If the gate works out as county officials hope, Griffin said the same type of gate might be placed at another of the county parks, the newly acquired grounds of the Pequot Lakes fire tower.
“If this gate is as advertised and really can open and close and is not a lot of maintenance … that may very well be something similar we might want to do with that area to curb that type of shenanigans,” Griffin said.
The gate is just one measure the county is employing to deter vandals, Griffin said. Extra patrols by the Crow Wing County Sheriff’s Office occurred following the incidents, and future plans include the installation of security cameras on the property.
Milford Mine Memorial Park was a decade in the making when its grand opening took place in 2017. The park concept was first approved in 2007 with the first phase completed in 2010. The following year, the Minnesota Historical Society listed the park as a site on the National Registry of Historic Places.
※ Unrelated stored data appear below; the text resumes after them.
Relaxed point defects in Hf2N4C (P-3m1)

Each is one defect in a periodic cell, named by the atoms that it adds and removes. Nearby atoms may have rearranged, and its site needn't be the most stable one. Unless it was free, the lattice is the bulk crystal's, which may come from another functional.

One N vacancy (C9Hf18N35, charge +3), loosely relaxed in r2SCAN:
62
Lattice="5.2721 -3.0439 -8.0408 0 6.0877 -8.0408 5.2721 3.0439 8.0408" pbc="T T T"
N 5.261 3.127 -13.154
C 5.273 3.221 -11.94
N 5.293 3.295 -10.687
Hf 3.392 3.98 -9.476
Hf 7.172 3.977 -9.481
Hf 5.275 0.994 -9.374
N 5.275 -1.017 -8.881
N 3.503 2.007 -8.914
N 7.053 2.004 -8.906
N 1.741 5.07 -8.915
N 8.82 5.065 -8.905
N 3.697 4.16 -7.405
N 6.841 4.166 -7.409
N 5.273 1.019 -7.187
Hf 3.536 2.066 -6.758
Hf 7.01 2.067 -6.759
Hf 1.813 5.068 -6.762
Hf 8.743 5.065 -6.759
Hf 5.271 -1.017 -6.671
Hf 5.278 5.067 -6.448
N 1.943 3.15 -5.306
N 8.589 3.158 -5.308
N 5.266 3.078 -5.243
N 3.537 6.067 -5.25
N 6.987 6.062 -5.235
N 3.569 -0.022 -5.125
N 6.938 -0.028 -5.114
C 1.853 3.096 -4.074
C 8.694 3.096 -4.077
C 5.273 3.043 -4.015
C 3.514 6.086 -4.022
C 7.026 6.082 -4.008
C 3.668 -0.082 -3.911
C 6.874 -0.083 -3.899
N 8.796 3.035 -2.852
N 1.763 3.042 -2.847
N 5.281 3.029 -2.787
N 3.505 6.098 -2.793
N 7.041 6.089 -2.78
N 3.756 -0.13 -2.661
N 6.832 -0.128 -2.645
Hf 5.279 1.167 -1.439
Hf 1.74 1.028 -1.333
Hf 8.806 1.026 -1.332
Hf 3.516 4.057 -1.313
Hf 7.032 4.06 -1.315
Hf 5.277 7.104 -1.314
N 3.512 2.048 -0.871
N 7.042 2.054 -0.868
N 5.273 5.073 -0.83
N 5.275 0.796 0.632
N 1.76 1.015 0.859
N 8.78 1.011 0.861
N 3.492 4.042 0.891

Work in 2016 and 2017 added trails, boardwalk, interpretive displays, covered shelter, a canoe landing and more.
“Transforming this natural and man-made habitat into a recreation area to be enjoyed by area residents and visitors is a humble attempt to preserve the memory of those who gave their lives to pursue the American dream and provide for their families,” Crow Wing County stated on its website. “Families of this and future generations will have this park as a place of reflection, recreation, and community.”
About the disaster
Just 15 minutes more and the men in the depths of the Milford Mine would have been at the end of their shift, but that kind of luck wasn’t on their side Feb. 5, 1924, the date of Minnesota's worst mining disaster near Crosby.
When disaster swiftly struck, 48 miners were working on the 165-foot and 175-foot levels of the Milford Mine. The mine was 200 feet deep.
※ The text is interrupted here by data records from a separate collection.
Zn 11.792 1.751 0.448
Zn 5.495 0.136 0.527
O 7.485 12.815 0.677
Ga 8.307 1.716 1.123
O 4.016 1.835 1.138
Zn 8.074 7.686 1.055
Zn 3.159 11.063 1.137
O 12.446 12.759 1.098
O 0.677 7.156 1.317
O 10.05 7.948 1.297
O 1.668 9.996 1.342
Ga 2.338 1.002 1.394
O 10.107 1.42 1.374
O 1.1 2.336 1.408
Ga 2.238 6.184 1.439
O 9.835 10.754 1.384
Zn 7.817 10.887 1.378
O 5.56 4.594 1.511
O 4.856 11.565 1.665
O 5.405 7.768 1.881
In 11.6 6.643 2.042
In 10.763 12.439 2.211
Zn 4.153 3.46 2.255
O 2.602 4.759 2.642
Zn 10.343 9.315 2.622
O 7.849 2.19 2.828
Zn 0.748 3.618 2.785
In 6.285 5.989 2.817
Zn 1.121 8.774 2.839
O 7.897 7.216 2.932
O 2.514 0.055 2.974
O 2.643 7.451 3.05
O 7.053 10.607 3.13
O 12.181 5.044 3.233
O 12.002 8.514 3.21
Ga 4.354 8.126 3.315
Ga 5.32 11.128 3.386
Zn 1.033 11.859 3.535
O 9.229 12.467 3.644
O 12.075 12.353 3.862
Zn 6.536 2.922 3.975
O 4.216 9.792 4.024
O 4.635 2.748 4.066
Zn 3.715 0.87 4.303
O 9.353 9.445 4.311
Ga 8.393 11.005 4.319
O 4.879 6.622 4.362
O 1.127 10.116 4.388
In 9.079 1.536 4.451
O 7.036 4.843 4.474
In 2.916 5.785 4.502
Ga 8.434 7.854 4.544
O 5.248 12.474 4.626
O 0.67 3.284 4.713
Zn 12.037 9.555 4.854
O 9.75 6.583 4.96
Ga 12.572 4.834 5.054
Ga 8.8 5.04 5.214
O 9.335 3.352 5.338
O 1.069 6.158 5.317
Zn 2.76 9.961 5.421
O 7.206 1.578 5.583
Ga 11.71 12.59 5.645
O 7.081 7.835 5.761
O 10.351 0.901 6.008
O 3.045 1.482 5.988
O 7.75 11.446 5.979
Ga 6.464 12.793 5.991
O 11.143 10.876 6.108
Zn 1.224 2.155 6.159
In 4.338 2.987 6.287
O 3.686 4.993 6.255
In 6.107 5.918 6.29
O 12.166 8.229 6.323
O 2.74 8.204 6.417
O 0.413 0.345 6.476
O 11.658 4.998 6.624
Zn 10.782 6.776 6.646
Ga 1.008 7.479 6.58
O 2.935 11.457 6.676
Zn 7.866 3.019 6.835
O 8.14 5.332 6.936
O 6.069 3.788 7.077
Zn 7.036 9.235 7.088
Zn 9.398 11.299 7.184
O 5.166 9.698 7.402
Zn 11.902 9.789 7.549
Ga 1.464 12.151 7.597
O 5.684 12.644 7.65
Ga 4.101 8.213 7.726
Ga 4.386 11.332 7.74
O 1.349 3.385 7.777
O 8.758 9.594 7.772
Zn 10.351 1.554 7.854
Zn 2.774 4.727 7.976
O 5.321 6.875 7.997
O 0.706 10.605 8.136
Zn 12.439 4.11 8.212
O 0.728 6.956 8.295
O 8.937 2.865 8.443
O 3.93 3.054 8.46
O 10.071 6.773 8.492
O 10.146 12.475 8.483
In 8.976 5.007 8.834
O 11.727 2.346 8.951
O 1.72 0.389 9.13
Zn 2.291 2.305 9.143
In 5.72 3.594 9.248
O 3.202 8.494 9.316
O 11.494 9.134 9.316
In 9.276 8.761 9.538
O 4.032 11.612 9.544
Ga 1.952 7.197 9.613
O 2.914 5.649 9.66
Zn 12.774 0.935 9.83
O 6.691 1.834 9.778
O 7.091 5.042 9.826
In 11.777 7.06 9.755
In 5.803 12.824 9.845
Zn 6.197 6.829 9.854
O 12.319 5.045 10.014
Zn 0.211 10.256 9.967
O 7.229 8.462 10.058
Ga 10.429 12.089 10.224
In 8.528 2.397 10.594
Zn 3.542 9.984 10.561
O 12.232 11.996 10.635
O 9.639 4.221 10.738
O 6.935 11.384 10.729
Zn 11.469 3.383 10.758
Zn 2.844 0.121 10.908
O 0.746 7.307 11.009
O 9.568 10.625 10.994
O 9.506 0.636 11.117
O 2.514 2.166 11.084
O 10.092 7.609 11.123
Ga 6.677 9.66 11.339
O 1.715 10.21 11.253
O 4.99 3.86 11.356
O 12.592 1.832 11.516
O 4.768 0.46 11.609
In 3.597 5.471 11.587
O 5.422 6.487 11.658
O 4.913 9.548 11.845
Zn 8.291 12.149 11.821
Zn 4.214 2.279 12.038
Zn 0.149 5.493 11.973
Zn 9.705 5.777 12.078
Zn 1.212 2.966 12.328
In 6.612 4.684 12.462
In 10.243 9.279 12.495
O 12.242 9.669 12.516
O 7.712 2.78 12.559
In 1.218 8.566 12.63
In 0.385 11.502 12.57
O 12.034 3.736 12.716
O 1.938 4.845 12.69

A periodic cell (Ga18In18O91Zn36, charge -1, net moment 1 μB), relaxed in r2SCAN:
163
Lattice="12.8336 0 0 0 12.8336 0 0 0 12.8336" pbc="T T T"
O 7.86 9.366 0.023
Zn 5.73 12.33 0.048
O 2.215 12.635 0.001
O 11.456 5.377 0.147
Zn 4.862 7.91 0.06
O 8.127 5.934 0.166
Zn 11.82 1.679 0.476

Little time passed between the first sign of trouble and the death of nearly all those working below as a moving inky mix of mud and water filled the Milford Mine. Their first warning something was wrong was a sudden gust of warm wind. Then a second gust and a liquid, roaring sound. The wind was so strong it blew out the carbide gas lamps on their hats or knocked hats off altogether.
The disaster fell upon them with incredible speed. Men ran for their lives. Others were trapped in mud where they stood. Survivors recalled men who lost their lives when they went back to help others. For those farther from the only way to the surface, it was a desperate race.
“No time for the gates. No time for the cage. No time for anything. I just run and fall down and run some more. I get to the ladder. I reach for it. I miss it. I grab it and start up. I am all in. But I am damned if I stop,” said Mat Kangas, Milford Mine disaster survivor in an interview with a Duluth News Tribune reporter as recalled in the book “The Milford Mine Disaster.”
Only minutes later, 41 men were dead. Seven survived. All the mine's levels, including the 200-foot deep shaft, were filled to within 15 feet of the surface in less than 20 minutes.
In the immediate aftermath of the disaster, the Dispatch reported the wives and children who lived in the town that sprang up around the mine crowded to the shaft. "But aid was in vain. Up came the slime ooze, licking the sides of the shaft until within a few feet of the surface. It sloshed the sides and gurgled and then retreated a distance until at 11 o'clock at night it was 20 feet from the collar or top of the shaft.
The disaster is believed to have begun when a surface cave-in of 6 or 8 feet at the mine's easternmost end tapped into mud with a direct connection with Foley Lake. The mine had a single vertical shaft to the surface. Seven men made it to the top with the water rising nearly as fast as they did.
If you go
Milford Mine Memorial Park is located at 26351 Milford Lake Drive, Crosby.
It features a memorial wall, picnic shelter, benches, picnic tables, a bicycle rack, a canoe landing and fishing platform, cooking grills, an over-the-water boardwalk, interpretive signs and trails and restrooms.